For my artist’s date this week, I watched a movie all by myself. After getting home from work last night, I perused Netflix for a few minutes before deciding on “The Reader” (a movie that won Kate Winslet an Oscar for Best Actress). I wrapped myself in a blanket, relaxed back onto our couch, and pressed play. As soon as the movie started I was hooked. I experienced so many different emotions from its beginning to its end: embarassement, sadness, happiness, and fear. The weirdest part, there was no one around to validate my emotions. I realized, as I sat alone on the coach, how often I turn to people to confirm my own emotions or experiences. It’s as if I need their approval before I can feel a certain way, or as if I can’t like/enjoy something unless someone else likes it as well. Likewise, if I don’t enjoy a movie (or even a book), but have previously learned that it received favorable reviews, I find myself feeling badly for my own opinion. I’ll lie to myself, and try to convince myself that I liked it. BUT then, if someone I know agrees with my buried opinion, I’ll jump out of my shell in relief “I know! That’s what I thought too!” Why do I need someone to agree before I feel confident asserting my own opinion? Does my voice not matter? Of course it matters!
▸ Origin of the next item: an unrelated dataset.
Relaxed structures from a DFT study of H2 adsorbed on hydroxylated rutile SnO2(110), with 4.7 terminal OH and 4.7 bridging OH per nm²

Everyone’s voice matters, and it makes no sense to hide or attempt to alter your opinion for the sole purpose of pleasing others. So why do we do it? (Please excuse the “we”, but I’m hoping I’m not alone in this).
Maybe we do it so that we don’t feel so alone. It’s scary to stand out, and it’s scary standing proud in the completeness that is you. By resisting that little head turn to a loved one, classmate, coach, or colleague, I am asserting that I don’t need them to tell me that it’s okay to feel, that it’s okay to be who I am. Just the other week I was speaking to some of my friends at work about possibly going to see a movie in a theatre by myself, just to see what it would feel like. Both of them flinched at the idea. “I would hate to be that person who laughs at a joke that no one else finds funny.” Indeed, there is something that feels slightly uncomfortable about not having anyone to turn to for moral support… but maybe there’s something empowering about it too.
Are you like me? Test yourself. Try doing some of the following activities by yourself, and check in with yourself during the experience.
- Watch a movie
- Go to a play
- Go to a concert
- Dance to some music
- Make a fancy meal, just for you (no one else’s taste buds allowed)
- Read out loud (as if to a child,but to yourself)
- Create a piece of art, but don’t show it to anyone.
- Write a poem or a short story (again, don’t share it)
Do you feel uncomfortable not having someone to turn to. I do, but I also feel liberated.
I am enough. You are enough. That’s all there is to it.